If we are generally led to believe that Byrd and Tallis represent the Golden Age of English music then we are being offred more and more of this music, from the Eton Choirbook, that shows not only where it had come from but that it built on a tradition that was well in place already even if Wilkinson hasn’t been accorded quite such household name status.
This is the state of English music in the late C15th and early C16th, and thus the home side that these islands could offer up against the genius of Josquin Des Prez, the possibly Belgian superstar who had followed in a tradition Ockeghem, Binchois and Dufay.
That Wilkinson was the best of them is primarily evidenced by the ever astonishing Jesu Autem Transiens, which isn’t here but it is noticed that it is his Salve Regina that is given the prime spot of finishing this set.

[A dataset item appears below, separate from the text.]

Computed values

With r2SCAN, we obtain for GeSiC2 in R3m (-0.5% uniaxial strain along [0001]) (remark: without LO-TO splitting) a highest-frequency Γ mode without LO–TO splitting of 910 cm^-1.
Calculations on cubic Cu₄PtTa in F4̄3m with PET-OMat-S (machine-learned potential) (remark: without LO-TO splitting) yield a highest-frequency Γ mode without LO–TO splitting of 376 cm^-1.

And it is also suggested in the booklet that after his departure, for whatever reason, in 1515, that Eton was never quite as good as it had been before.
It is regrettable that the size of CD’s and their accoutrements are by necessity small and the eyesight of the likely target audience for a disc like this are going to struggle to enjoy the replica page from the Eton Choirbook, which measures 12 centimetres square. Its detail is compact and would have been much more enjoyable in the age of the gatefold LP cover, but we are also old enough to know that we can’t have everything and we have had most of it.    
It is William Horewud’s Magnificat that impresses most at first, apparently making the most of the available endless acoustic, but if there was ever a record to explain what ‘melisma’ is then this must be it. The text is provided but progress goes so slowly through it that it is almost impossible to say, with the naked eye, in which direction the music is flowing. Very much like the River Arar in Caesar’s De Bello Gallico. And an appreciation of that is surely something that we have lost in an age when the sophistry of anyone who thinks they need to look business-like uses the phrase ‘going forward’ at least once in every paragraph of their dismal blurb. The artists of 500 years ago had a much better idea of forever than we have now. In our world, finding ourselves yet again at Friday afternoon seems like the same sort of miracle.
Browne’s Stabat Mater builds and builds as if threatening overload and you can appreciate how Tallis didn’t just one day sit down and write Spem in alium, but was standing on the shoulders of giants. But it was as much an English tradition by then, and it is all in the book, rather than anything owed to those cool low country masters.
Wilkinson wasn’t to know that Tallis was going to crown it all any more than The Velvet Underground didn’t know that they set up several future generations of pop musicians with a perfect template or that poets now owe so much to Eliot and Ezra Pound, but a lot of them do whether they like it or not.
The next time you are at a dinner party and the talk drifts towards the best English composers, by all means nod and agree when Purcell and Elgar are mentioned. And then Tallis and Byrd. Nobody is going to disagree with that. But, just as you are leaving, you could say you had thought of Robert Wilkinson, pronounce it Wylkynson if you want, but didn’t care to mention him.
You will be invited back, if you wanted to be.